● Exercise: Would you reproduce exactly the lines below from the one holding "Zr -4.172 -7.494 9.507" through the one holding "SnGe2SiO8 (P2), relaxed", inclusive, and no others?

● Source records:
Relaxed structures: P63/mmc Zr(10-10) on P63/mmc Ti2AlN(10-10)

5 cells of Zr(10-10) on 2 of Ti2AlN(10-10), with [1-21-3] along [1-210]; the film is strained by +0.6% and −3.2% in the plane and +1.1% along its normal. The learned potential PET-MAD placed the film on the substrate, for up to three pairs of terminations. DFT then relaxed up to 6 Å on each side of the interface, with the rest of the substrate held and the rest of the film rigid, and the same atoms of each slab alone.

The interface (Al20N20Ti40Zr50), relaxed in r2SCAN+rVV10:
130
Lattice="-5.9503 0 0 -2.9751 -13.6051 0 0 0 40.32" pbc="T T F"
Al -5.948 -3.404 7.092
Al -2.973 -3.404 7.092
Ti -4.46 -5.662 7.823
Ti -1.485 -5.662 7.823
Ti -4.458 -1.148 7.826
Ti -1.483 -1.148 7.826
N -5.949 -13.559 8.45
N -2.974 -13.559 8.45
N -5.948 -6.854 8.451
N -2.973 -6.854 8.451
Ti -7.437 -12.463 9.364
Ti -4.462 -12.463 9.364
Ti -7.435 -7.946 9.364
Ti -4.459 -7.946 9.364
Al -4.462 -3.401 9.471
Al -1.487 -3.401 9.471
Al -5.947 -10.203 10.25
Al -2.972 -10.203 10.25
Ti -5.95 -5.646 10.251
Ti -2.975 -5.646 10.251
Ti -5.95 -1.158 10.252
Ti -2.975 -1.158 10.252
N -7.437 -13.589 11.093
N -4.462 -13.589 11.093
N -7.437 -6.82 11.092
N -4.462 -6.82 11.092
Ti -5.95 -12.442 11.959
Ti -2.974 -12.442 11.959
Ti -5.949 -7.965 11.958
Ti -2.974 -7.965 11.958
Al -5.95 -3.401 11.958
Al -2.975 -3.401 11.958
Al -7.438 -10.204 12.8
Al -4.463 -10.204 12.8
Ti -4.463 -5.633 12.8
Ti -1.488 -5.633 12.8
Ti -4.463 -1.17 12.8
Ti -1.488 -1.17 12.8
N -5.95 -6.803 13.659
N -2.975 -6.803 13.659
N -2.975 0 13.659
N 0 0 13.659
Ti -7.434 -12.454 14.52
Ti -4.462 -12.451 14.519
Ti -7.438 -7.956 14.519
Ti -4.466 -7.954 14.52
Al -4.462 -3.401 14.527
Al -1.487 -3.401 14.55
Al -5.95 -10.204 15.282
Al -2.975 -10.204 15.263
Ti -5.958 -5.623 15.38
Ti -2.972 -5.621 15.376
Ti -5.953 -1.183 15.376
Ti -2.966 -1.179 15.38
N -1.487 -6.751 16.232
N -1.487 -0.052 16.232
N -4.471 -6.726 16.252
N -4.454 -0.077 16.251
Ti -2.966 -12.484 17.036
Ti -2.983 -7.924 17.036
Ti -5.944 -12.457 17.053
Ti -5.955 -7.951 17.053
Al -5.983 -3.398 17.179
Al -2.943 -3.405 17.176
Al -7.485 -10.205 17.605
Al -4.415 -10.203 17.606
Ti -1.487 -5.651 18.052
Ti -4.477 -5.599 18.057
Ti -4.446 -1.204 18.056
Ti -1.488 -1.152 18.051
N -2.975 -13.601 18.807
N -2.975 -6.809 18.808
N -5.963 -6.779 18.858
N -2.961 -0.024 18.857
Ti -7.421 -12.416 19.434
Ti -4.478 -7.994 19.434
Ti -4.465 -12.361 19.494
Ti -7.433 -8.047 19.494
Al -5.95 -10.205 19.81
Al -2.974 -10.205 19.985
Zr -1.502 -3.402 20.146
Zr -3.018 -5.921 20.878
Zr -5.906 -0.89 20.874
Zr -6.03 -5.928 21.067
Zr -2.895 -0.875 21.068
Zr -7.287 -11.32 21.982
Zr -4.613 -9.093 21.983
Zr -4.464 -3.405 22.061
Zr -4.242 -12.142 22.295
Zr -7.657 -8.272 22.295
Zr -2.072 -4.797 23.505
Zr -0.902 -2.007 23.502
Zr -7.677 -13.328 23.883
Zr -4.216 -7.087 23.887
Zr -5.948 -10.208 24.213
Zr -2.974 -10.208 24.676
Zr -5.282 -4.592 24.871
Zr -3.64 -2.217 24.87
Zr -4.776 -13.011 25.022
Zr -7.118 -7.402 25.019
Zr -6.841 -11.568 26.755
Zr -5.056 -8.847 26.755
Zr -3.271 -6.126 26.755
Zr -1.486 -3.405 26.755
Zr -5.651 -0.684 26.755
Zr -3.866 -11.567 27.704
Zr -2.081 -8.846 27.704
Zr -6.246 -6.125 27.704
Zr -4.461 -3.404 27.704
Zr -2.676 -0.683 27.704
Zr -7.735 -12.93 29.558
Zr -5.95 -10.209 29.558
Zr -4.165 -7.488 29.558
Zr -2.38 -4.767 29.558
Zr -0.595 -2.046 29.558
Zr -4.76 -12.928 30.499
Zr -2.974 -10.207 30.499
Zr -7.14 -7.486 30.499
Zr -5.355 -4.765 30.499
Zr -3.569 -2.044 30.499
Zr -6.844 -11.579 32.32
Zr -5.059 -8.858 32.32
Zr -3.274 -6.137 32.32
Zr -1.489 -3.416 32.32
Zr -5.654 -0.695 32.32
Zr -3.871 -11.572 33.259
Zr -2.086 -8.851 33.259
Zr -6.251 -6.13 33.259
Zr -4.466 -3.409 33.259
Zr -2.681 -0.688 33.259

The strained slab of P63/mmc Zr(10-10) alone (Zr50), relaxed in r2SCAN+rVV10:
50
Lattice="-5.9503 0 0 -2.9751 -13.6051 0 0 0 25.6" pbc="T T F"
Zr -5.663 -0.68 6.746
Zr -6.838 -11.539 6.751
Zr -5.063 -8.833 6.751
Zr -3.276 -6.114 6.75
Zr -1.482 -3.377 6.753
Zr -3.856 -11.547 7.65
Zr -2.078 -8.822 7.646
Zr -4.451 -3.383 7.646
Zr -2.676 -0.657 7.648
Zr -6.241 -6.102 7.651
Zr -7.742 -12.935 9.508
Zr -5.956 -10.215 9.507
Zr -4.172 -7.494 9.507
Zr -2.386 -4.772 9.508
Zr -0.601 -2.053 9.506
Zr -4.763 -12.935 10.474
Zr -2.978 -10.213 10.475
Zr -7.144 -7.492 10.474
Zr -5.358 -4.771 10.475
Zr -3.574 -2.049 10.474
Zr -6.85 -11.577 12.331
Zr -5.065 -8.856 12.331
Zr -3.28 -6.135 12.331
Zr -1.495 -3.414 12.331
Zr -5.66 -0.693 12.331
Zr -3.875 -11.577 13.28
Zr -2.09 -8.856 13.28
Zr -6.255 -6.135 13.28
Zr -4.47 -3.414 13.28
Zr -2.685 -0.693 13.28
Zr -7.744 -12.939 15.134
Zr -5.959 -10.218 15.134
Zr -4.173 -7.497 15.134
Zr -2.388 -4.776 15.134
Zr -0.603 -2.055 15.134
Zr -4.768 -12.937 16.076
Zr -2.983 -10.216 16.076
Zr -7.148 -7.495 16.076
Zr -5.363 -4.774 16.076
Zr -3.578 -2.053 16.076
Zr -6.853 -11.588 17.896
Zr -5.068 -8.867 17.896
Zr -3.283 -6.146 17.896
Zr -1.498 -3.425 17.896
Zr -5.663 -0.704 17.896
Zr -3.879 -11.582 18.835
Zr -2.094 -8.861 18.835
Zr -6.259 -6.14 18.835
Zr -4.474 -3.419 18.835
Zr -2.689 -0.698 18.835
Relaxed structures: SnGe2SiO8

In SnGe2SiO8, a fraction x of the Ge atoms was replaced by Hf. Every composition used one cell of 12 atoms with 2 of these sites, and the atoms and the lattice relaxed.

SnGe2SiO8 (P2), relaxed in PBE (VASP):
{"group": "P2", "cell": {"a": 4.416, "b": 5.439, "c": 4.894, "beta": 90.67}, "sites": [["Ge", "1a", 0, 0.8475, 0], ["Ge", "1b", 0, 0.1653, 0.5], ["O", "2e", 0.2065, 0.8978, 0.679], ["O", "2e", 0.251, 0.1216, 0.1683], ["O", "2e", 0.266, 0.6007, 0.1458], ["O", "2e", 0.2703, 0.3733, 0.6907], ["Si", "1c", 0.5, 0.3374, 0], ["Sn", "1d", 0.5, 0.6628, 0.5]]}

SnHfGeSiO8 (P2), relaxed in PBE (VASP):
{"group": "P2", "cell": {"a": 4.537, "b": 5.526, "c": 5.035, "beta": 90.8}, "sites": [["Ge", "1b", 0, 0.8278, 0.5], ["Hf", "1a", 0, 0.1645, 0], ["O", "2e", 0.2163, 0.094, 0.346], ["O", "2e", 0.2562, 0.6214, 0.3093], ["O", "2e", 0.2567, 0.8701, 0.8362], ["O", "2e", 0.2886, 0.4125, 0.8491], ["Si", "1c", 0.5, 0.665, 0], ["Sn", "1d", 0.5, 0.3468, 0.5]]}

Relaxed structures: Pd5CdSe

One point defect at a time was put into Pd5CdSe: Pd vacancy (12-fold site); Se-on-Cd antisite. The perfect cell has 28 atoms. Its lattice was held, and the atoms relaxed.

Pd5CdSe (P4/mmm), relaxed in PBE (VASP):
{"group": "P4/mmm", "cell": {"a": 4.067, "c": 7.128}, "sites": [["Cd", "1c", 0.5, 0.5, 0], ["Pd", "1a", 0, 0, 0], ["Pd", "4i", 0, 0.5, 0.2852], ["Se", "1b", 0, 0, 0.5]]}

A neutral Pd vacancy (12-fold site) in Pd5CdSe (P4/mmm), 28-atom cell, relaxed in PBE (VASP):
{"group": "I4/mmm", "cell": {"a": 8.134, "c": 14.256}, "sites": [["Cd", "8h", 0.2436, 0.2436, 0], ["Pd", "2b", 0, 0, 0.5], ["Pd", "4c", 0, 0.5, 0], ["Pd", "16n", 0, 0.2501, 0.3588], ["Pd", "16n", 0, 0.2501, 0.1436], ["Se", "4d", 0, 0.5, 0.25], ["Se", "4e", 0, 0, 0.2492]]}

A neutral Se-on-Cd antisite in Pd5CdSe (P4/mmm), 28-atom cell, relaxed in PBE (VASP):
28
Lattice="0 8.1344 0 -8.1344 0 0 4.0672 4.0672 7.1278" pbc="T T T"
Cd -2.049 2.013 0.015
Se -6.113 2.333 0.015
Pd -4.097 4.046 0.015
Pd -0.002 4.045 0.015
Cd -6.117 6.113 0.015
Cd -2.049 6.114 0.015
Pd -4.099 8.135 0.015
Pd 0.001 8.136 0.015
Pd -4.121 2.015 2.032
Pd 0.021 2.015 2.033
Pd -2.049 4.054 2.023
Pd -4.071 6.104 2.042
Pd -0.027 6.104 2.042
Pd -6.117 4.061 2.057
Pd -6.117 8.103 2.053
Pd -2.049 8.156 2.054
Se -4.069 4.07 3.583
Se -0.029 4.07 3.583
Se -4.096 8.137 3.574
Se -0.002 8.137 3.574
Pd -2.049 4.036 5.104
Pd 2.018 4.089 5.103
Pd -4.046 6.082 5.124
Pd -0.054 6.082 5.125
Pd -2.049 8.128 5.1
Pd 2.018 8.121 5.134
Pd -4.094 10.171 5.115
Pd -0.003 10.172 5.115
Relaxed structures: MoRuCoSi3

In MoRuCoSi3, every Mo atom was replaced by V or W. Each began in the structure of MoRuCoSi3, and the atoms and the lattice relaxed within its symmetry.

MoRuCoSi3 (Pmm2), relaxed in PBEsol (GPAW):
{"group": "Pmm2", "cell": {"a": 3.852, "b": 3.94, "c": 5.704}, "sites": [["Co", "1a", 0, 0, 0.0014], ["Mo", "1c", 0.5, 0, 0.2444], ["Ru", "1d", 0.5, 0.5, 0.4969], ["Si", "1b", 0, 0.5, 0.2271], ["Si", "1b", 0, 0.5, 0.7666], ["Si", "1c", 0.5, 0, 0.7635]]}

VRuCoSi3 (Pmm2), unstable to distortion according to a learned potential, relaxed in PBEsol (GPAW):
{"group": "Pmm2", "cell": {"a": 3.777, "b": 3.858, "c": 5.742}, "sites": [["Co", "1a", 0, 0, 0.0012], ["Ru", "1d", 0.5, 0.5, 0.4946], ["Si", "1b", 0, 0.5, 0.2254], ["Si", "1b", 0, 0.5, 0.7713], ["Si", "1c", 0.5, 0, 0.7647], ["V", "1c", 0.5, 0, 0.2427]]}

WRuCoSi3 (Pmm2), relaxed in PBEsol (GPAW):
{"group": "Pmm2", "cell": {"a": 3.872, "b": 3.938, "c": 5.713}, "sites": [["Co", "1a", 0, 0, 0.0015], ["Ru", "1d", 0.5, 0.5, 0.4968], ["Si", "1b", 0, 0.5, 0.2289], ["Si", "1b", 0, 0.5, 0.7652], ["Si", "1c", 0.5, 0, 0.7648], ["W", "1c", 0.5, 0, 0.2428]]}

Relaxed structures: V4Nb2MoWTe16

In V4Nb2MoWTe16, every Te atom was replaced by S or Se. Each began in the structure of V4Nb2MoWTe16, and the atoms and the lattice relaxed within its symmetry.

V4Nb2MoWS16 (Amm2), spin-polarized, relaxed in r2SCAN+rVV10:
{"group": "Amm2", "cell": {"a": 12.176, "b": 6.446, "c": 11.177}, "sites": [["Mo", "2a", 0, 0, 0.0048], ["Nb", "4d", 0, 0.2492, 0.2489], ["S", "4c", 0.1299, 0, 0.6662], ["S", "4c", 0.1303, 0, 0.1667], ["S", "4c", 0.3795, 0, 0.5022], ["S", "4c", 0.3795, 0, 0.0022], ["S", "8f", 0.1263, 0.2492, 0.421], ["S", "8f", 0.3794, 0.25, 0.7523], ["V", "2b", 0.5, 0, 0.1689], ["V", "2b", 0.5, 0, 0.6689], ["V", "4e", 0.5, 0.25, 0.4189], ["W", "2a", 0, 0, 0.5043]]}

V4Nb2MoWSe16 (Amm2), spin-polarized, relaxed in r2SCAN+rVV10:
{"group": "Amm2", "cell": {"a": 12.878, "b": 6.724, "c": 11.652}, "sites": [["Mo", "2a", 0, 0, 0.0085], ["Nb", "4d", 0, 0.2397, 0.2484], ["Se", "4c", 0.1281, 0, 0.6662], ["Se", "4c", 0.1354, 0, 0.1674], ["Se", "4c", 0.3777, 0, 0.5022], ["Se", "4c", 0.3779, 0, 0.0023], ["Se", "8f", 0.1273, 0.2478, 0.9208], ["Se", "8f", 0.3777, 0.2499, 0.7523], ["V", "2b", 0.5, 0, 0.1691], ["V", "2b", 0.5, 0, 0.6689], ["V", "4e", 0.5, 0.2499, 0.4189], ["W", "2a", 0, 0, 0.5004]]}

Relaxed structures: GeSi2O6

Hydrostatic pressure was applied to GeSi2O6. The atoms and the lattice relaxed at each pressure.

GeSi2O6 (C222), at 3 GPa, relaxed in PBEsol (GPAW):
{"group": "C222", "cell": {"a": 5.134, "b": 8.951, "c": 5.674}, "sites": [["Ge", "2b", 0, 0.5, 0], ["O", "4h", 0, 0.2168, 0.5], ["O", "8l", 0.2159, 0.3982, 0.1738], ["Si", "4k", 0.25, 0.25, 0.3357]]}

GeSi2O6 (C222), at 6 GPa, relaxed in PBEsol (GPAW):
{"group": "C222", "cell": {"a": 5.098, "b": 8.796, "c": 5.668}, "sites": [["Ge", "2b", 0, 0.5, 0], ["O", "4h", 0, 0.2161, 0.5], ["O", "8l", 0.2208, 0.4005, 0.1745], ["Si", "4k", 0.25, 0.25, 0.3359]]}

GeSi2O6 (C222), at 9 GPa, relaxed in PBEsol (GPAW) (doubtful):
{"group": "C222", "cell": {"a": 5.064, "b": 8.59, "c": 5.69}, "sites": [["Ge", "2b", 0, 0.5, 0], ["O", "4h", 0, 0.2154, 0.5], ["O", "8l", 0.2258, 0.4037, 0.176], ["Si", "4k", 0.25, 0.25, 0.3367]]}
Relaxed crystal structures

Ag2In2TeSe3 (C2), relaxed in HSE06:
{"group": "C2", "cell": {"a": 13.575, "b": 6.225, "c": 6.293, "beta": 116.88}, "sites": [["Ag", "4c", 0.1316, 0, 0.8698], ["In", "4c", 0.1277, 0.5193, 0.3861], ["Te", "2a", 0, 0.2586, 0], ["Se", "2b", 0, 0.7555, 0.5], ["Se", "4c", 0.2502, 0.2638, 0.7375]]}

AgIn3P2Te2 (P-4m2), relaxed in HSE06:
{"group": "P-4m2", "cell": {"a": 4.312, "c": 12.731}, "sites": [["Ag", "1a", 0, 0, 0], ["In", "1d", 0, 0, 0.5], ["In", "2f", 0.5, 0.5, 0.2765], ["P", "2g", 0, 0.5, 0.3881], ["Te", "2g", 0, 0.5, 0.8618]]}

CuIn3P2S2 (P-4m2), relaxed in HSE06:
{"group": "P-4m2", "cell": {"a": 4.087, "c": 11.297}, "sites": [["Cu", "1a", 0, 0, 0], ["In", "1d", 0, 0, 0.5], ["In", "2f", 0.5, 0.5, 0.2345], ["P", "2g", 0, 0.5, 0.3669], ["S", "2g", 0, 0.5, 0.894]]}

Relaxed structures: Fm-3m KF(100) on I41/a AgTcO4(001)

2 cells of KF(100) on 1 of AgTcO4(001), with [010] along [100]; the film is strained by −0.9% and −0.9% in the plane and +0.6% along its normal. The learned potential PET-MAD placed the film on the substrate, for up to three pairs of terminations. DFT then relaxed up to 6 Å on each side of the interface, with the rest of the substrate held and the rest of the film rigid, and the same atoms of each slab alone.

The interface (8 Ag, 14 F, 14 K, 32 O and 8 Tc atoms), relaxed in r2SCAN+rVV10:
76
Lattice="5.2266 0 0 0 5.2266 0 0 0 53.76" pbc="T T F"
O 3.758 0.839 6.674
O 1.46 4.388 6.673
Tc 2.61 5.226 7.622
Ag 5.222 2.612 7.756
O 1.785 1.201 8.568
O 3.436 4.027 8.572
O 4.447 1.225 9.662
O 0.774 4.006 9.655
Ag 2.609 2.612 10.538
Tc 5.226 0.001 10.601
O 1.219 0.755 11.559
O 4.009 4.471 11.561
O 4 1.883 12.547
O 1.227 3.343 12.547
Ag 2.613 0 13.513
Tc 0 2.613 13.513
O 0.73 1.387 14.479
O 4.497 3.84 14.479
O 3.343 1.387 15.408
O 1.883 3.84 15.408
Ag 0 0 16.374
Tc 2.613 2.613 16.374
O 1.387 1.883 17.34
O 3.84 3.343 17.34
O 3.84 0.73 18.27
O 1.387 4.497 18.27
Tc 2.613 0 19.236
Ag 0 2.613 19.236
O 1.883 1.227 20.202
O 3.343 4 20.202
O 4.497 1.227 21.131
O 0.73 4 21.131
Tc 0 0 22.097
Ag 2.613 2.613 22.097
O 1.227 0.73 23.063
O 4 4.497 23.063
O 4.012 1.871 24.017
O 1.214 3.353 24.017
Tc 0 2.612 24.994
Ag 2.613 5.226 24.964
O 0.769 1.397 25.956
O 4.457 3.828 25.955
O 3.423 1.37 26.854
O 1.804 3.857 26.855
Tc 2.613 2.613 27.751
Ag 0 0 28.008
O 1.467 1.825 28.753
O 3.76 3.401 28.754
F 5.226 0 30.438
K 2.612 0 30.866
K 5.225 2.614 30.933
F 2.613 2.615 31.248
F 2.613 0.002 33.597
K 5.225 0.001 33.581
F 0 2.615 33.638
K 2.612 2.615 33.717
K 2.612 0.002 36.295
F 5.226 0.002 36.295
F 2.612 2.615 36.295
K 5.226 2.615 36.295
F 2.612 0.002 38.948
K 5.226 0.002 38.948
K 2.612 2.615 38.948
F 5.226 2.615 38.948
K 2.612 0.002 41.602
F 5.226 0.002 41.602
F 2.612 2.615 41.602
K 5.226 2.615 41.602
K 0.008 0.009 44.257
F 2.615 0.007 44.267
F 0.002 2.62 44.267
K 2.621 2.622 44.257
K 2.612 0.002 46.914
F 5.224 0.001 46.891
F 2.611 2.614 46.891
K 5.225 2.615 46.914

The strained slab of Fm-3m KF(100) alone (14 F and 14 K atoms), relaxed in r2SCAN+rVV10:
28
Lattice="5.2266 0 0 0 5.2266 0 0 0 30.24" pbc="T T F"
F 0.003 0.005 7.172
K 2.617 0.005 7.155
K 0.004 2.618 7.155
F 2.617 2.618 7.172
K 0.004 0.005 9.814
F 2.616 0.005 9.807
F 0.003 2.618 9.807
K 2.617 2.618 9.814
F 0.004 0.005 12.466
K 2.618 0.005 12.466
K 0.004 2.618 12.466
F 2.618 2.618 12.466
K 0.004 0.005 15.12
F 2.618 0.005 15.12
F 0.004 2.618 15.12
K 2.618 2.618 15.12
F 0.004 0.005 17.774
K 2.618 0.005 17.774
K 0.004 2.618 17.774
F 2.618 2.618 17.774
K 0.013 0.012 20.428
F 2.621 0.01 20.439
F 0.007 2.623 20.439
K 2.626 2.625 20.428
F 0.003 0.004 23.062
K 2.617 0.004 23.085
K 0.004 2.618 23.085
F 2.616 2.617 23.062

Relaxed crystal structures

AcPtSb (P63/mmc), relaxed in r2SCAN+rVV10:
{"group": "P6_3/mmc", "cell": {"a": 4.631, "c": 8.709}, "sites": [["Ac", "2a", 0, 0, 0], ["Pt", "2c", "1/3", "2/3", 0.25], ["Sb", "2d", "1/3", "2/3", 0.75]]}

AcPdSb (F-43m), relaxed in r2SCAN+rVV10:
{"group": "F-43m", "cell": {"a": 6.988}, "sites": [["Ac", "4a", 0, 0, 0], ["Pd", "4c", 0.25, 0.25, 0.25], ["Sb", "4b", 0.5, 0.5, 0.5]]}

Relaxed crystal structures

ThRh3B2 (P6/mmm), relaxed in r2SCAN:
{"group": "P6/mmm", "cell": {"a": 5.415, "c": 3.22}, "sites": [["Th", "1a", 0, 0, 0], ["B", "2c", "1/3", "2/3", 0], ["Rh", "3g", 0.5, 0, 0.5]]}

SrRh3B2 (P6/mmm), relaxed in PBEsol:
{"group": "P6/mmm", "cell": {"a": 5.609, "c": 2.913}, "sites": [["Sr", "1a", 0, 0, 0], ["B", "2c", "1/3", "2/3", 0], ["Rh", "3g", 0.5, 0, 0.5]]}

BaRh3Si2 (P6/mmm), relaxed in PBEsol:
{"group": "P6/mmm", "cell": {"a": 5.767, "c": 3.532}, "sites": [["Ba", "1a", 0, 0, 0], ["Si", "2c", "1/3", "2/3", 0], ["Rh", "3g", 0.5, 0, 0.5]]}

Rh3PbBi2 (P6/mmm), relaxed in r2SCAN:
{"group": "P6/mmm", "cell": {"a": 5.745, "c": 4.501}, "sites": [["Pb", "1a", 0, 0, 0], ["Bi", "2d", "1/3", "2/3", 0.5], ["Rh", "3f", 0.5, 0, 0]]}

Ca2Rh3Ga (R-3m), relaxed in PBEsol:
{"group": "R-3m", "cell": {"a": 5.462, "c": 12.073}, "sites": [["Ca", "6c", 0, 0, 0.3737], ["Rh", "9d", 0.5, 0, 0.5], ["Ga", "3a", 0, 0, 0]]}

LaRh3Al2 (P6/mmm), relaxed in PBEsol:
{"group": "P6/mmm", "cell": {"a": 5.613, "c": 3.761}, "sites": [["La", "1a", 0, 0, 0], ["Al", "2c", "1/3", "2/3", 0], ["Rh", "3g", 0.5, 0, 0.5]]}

● Problem solution:
Zr -4.172 -7.494 9.507
Zr -2.386 -4.772 9.508
Zr -0.601 -2.053 9.506
Zr -4.763 -12.935 10.474
Zr -2.978 -10.213 10.475
Zr -7.144 -7.492 10.474
Zr -5.358 -4.771 10.475
Zr -3.574 -2.049 10.474
Zr -6.85 -11.577 12.331
Zr -5.065 -8.856 12.331
Zr -3.28 -6.135 12.331
Zr -1.495 -3.414 12.331
Zr -5.66 -0.693 12.331
Zr -3.875 -11.577 13.28
Zr -2.09 -8.856 13.28
Zr -6.255 -6.135 13.28
Zr -4.47 -3.414 13.28
Zr -2.685 -0.693 13.28
Zr -7.744 -12.939 15.134
Zr -5.959 -10.218 15.134
Zr -4.173 -7.497 15.134
Zr -2.388 -4.776 15.134
Zr -0.603 -2.055 15.134
Zr -4.768 -12.937 16.076
Zr -2.983 -10.216 16.076
Zr -7.148 -7.495 16.076
Zr -5.363 -4.774 16.076
Zr -3.578 -2.053 16.076
Zr -6.853 -11.588 17.896
Zr -5.068 -8.867 17.896
Zr -3.283 -6.146 17.896
Zr -1.498 -3.425 17.896
Zr -5.663 -0.704 17.896
Zr -3.879 -11.582 18.835
Zr -2.094 -8.861 18.835
Zr -6.259 -6.14 18.835
Zr -4.474 -3.419 18.835
Zr -2.689 -0.698 18.835
Relaxed structures: SnGe2SiO8

In SnGe2SiO8, a fraction x of the Ge atoms was replaced by Hf. Every composition used one cell of 12 atoms with 2 of these sites, and the atoms and the lattice relaxed.

SnGe2SiO8 (P2), relaxed in PBE (VASP):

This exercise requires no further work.